Come fall, Encore will follow with the US premiere of miniseries The Take as well as documentary Method to the Madness of Jerry Lewis. The former, based on Martina Cole’s best-selling crime thriller, is a four-part ITV Studios Global Entertainment production headlined by Tom Hardy (Inception, Layer Cake). The project aired across the pond in 2009, and its cast is filled out by Brian Cox (Braveheart, The Bourne Supremacy), Kierston Wareing (Luther), Charlotte Riley (Wuthering Heights) and Shaun Evan (Being Julia). The latter is a feature length doc, produced by Mansfield Avenue Productions, designed to showcase the multi-faceted career of the 85-year-old comedian, actor, director, writer, singer, professor and humanitarian.

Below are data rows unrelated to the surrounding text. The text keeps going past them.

Crystal & Space group & System & experiment & Method & Remark & Conduction-band effective mass [m0] \\
\hline
Al$_5$As$_4$Sb & I-4, No. 82 & +2.25% uniaxial deformation along [001], cell otherwise fixed & - & HSE06 & - & 0.32 \\
C$_3$H$_3$BrN$_2$S$_3$ & P2$_1$/m, No. 11 & -1.5% equibiaxial strain in (001) & - & rVV10 & doubtful & 3.65 \\
2H delafossite silver aluminium oxide & - & shear strain of +1.2% between the [11-20] and [1-100] directions & - & PBEsol & - & 0.49 \\
C$_6$N$_6$O$_3$ & P2$_1$, No. 4 & +2.25% (001) biaxial strain, out-of-plane dimension fixed & - & r2SCAN+rVV10 & - & 2.65 \\
AgInGeSe4 & I-4 & - & - & HSE06 & - & 0.17 \\
γ-glycine (C$_2$H$_5$NO$_2$) & - & under 2 GPa & - & r2SCAN+D3(BJ) & - & 2.07 \\
cubic potassium metatantalate & - & +1% (110) biaxial strain, out-of-plane dimension fixed & unstrained KTaO3 (perovskite, Pm-3m): electron mass 0.8 m_e (density-of-states, Seebeck coefficient) & PBEsol & - & 0.39 \\
MgPb4Zn2Te7 & Imm2 & - & - & PBEsol & doubtful: the gap is so narrow that the bands may be inverted & 1.04 \\
ScGaInYN$_4$ & Pm, No. 6 & - & - & AK13 & - & 0.47 \\
LaInHgS3 & Cmcm & +1% uniaxial strain along [100] & - & PBEsol & - & 0.51 \\
Cs$_2$Te$_3$ & Cmc2$_1$, No. 36 & +2% uniaxial deformation along [100], cell otherwise fixed & - & SCAN & - & 0.42 \\
ZnAl$_4$P$_4$S & R3m, No. 160 & - & - & rSCAN & - & 0.35 \\
KBaAs & F-43m & on the lattice of KBaSb & - & SOGGA & - & 0.20 \\
strontium orthovanadate & R-3m, No. 166 & +3% equibiaxial strain in (0001) & - & LDA & - & 1.81 \\
alpha-SnSe & Pnma & - & - & r2SCAN+rVV10 & - & 0.22 \\
Hf$_3$S$_4$Se$_2$ & - & free-standing 2D crystal & - & PBEsol & doubtful & 0.34 \\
Calculated properties

Formula  Symmetry  Method  Surface energy γ [J/m2]
(1 1 1) Bi3 O11 Ru3 surface  Pn-3, #201  DFT (r2SCAN)  1.1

DFT (PBEsol) gives VSi2C2Sn [P3m1] a magnetic moment per atom of 0.24 μB per atom.
DFT (PBE) gives MnCdTe₂ [R3m, rhombohedral] (spins ferromagnetic) a magnetic moment per atom of 1.25 μB per atom.
AM05 gives MnBi [P63/mmc] (-0.75% biaxial strain in the (11-20) plane) a magnetic moment per atom of 1.69 μB per atom. In the lab, MnBi (P63/mmc) shows a net moment of 2.05 μB/atom (at 5 K, by magnetometry, on a single crystal).
DFT (PBE) predicts that Eu₃GaO [Pm3̄m, cubic] (-1.5% uniaxial strain along [111]) has a magnetic moment per atom of 4.22 μB per atom.
LAK predicts that Ce2YScO6 [P3m1] has a magnetic moment per atom of 0.20 μB per atom.
PBE+U gives NaLaCo₆O₈ [Pm3̄, cubic] a magnetic moment per atom of 0.00 μB per atom.
TPSS gives Fe₄O₃S₃ [R32, rhombohedral] (remark: not the ground state) a magnetic moment per atom of 1.05 μB per atom.
DFT (PBEsol) gives AgCrS₂ (silver chromium disulfide) [P3̄m1, trigonal] (on the lattice of NaCrS2) a magnetic moment per atom of 0.75 μB per atom.
DFT-LDA predicts that ordered MnS₀.₅Se₀.₅ [P6̄m2, hexagonal] (at 4 GPa) has a magnetic moment per atom of 1.10 μB per atom.
rSCAN gives Ni2Cu3Al [Pm] (+2.4% biaxial strain in the (001) plane) a magnetic moment per atom of 0.15 μB per atom.
DFT (PBE) predicts that RuCo3 [Cmc21] has a magnetic moment per atom of 0.99 μB per atom.
WC predicts that MoReS2Se2 [P3m1] has a magnetic moment per atom of 0.03 μB per atom.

Simulation summary

Y5Ga3 (No. 193), (10-12) surface plane by r2SCAN meta-GGA -> specific surface energy 1.07 J m-2
CaZn2(PO4)2 (P-1) by HSE06 hybrid DFT -> computed electronic band gap 5.83 eV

At the rVV10 level, triclinic C6H4F8N2O6 (P-1) (uniaxial strain ε = -1% along [100]) shows a volume per atom of 10.4 Å³/atom. Experimentally, unstrained C6H4F8N2O6 (P-1) has a volume of 11.69 Å³/atom (293 K, diffraction).
At the PET-OMat-S (machine-learned potential) level, tetragonal Mn-Ir-Tl-Al compound Mn2Ir4TlAl (P4/mmm) (remark: not the ground state) shows a volume per atom of 14.9 Å³/atom.
At the DFT-LDA level, monoclinic carbon tetrafluoride (C2/c) (8 GPa) shows a volume per atom of 8.8 Å³/atom.
At the DFT-LDA level, monoclinic Tl2TeS4 (C2/m) shows a volume per atom of 24.5 Å³/atom.
According to rVV10, Ge8H24N6NiO4 (P-1) has a volume per atom of 12.2 Å³/atom.
According to EAM (force field), orthorhombic Ti-Ta-Co-Al compound Ti3TaCo4Al4 (Pmm2) (remark: doubtful: it relaxed to a cell whose proportions differ from the given one's by over 8%) has a volume per atom of 15.0 Å³/atom.
According to rVV10, PtCu3 (Pm-3m) (-3% uniaxial strain along [110]) has a volume per atom of 13.1 Å³/atom.
According to rVV10, trigonal VW3S4Te4 (P3m1) has a volume per atom of 22.2 Å³/atom.
At the PET-OMat-S (machine-learned potential) level, cubic Fe3Ge (iron germanide) (Pm-3m) shows a volume per atom of 12.0 Å³/atom. In the lab, Fe3Ge (P63/mmc) shows a volume of 12.21 Å³/atom (diffraction).
According to PET-OMAD-S (machine-learned potential), Mn2B (I4/mcm) has a volume per atom of 8.5 Å³/atom. In the lab, it shows a volume of 9.29 Å³/atom (diffraction).
At the MS-B86bl level, trigonal Sn3Pb2Si3 (tin lead silicide) (P3m1) (2 GPa) shows a volume per atom of 29.6 Å³/atom.
At the r²SCAN level, monoclinic Sn4Zn2S3Se3 (C2/m) shows a volume per atom of 23.5 Å³/atom.
At the AM05 level, C15 CaNi2 (Fd-3m) shows a volume per atom of 14.8 Å³/atom.
At the PET-OMat-S (machine-learned potential) level, hexagonal Mg-Pt-Al compound Mg2PtAl (P63/mmc) shows a volume per atom of 18.0 Å³/atom.
At the OFR2 level, tetragonal Li8Si (lithium silicide) (I4/mmm) shows a volume per atom of 17.2 Å³/atom.
According to r²SCAN, CrAs2 (P-6m2) has a volume per atom of 17.1 Å³/atom.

Shelanski suggested that many of the network’s projects will be international co-productions with several different entities investing rather than Starz going at it alone. The net’s parent company will lose out on some of the ancillary benefits with this strategy, but, as he points out, “it helps channels like us get started in the space” — not to mention, assemble buzzy-worthy casts like that of Dick’s without breaking the bank.
Looking ahead, Starz brass is particularly excited about the potential synergies, but the brands won’t be going after the same type of content. “Starz is [focused on] big, epic, adventure productions that have higher budgets and are more boundary pushing, while Encore’s [efforts] will be a little more safe,” says Shelanski, adding that the former goes after a 25 to 39-year-old demo while the latter looks to lure the 30 to 45-year-old set.
The news follows a late-May announcement about other upgrades to the Encore brand, including the addition of Spanish-language premium move channel Encore Espanol.